The Greatest Movie Ever Sold
Morgan Spurlock (Super Size Me) has this habit of making documentaries that come hidden in the Trojan horse of silly and then stab at your conscience. If you still have one. For The Greatest Movie Ever Sold, Spurlock whores himself out big-time. To skewer the plague of product placement, he hustles the brands themselves into financing his $1.5 million budget. That’s right, we watch Spurlock at pitch meetings getting rejected until Ban deodorant signs on and others follow, all willing to be part of the hip Spurlock brand that test marketing claims is both “mindful and playful.” No argument here.
Peter Travers reviews The Greatest Movie Ever Sold in his weekly video series, “At the Movies With Peter Travers”

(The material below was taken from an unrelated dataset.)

Calculated properties

At the optB88-vdW//rev-vdW-DF2 level, the reaction Al(EtCp)Cl* → Al(EtCp)* + Cl* on Al/Ir-terminated IrAl(110) (remark: the same calculation in rev-vdW-DF2 missed its lab check) shows an Ea from the adsorbed reactant of 1.19 eV.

Spurlock’s interviews with the likes of Noam Chomsky and Ralph Nader are telling. Nader says there’s only one place you can go to avoid marketing: “to sleep.” Deeper questions don’t concern Rush Hour director Brett Ratner: “Artistic integrity? Whatever.” Are we going to hell in a branded handbasket? This movie provides food for thought, no doubt washed down with POM Wonderful juice, which paid a premium to have the title changed to POM Wonderful Presents: The Greatest Movie Ever Sold. Spurlock says he’s not selling out, he’s buying in. I’m buying into Spurlock. As ever, he makes you laugh till it hurts.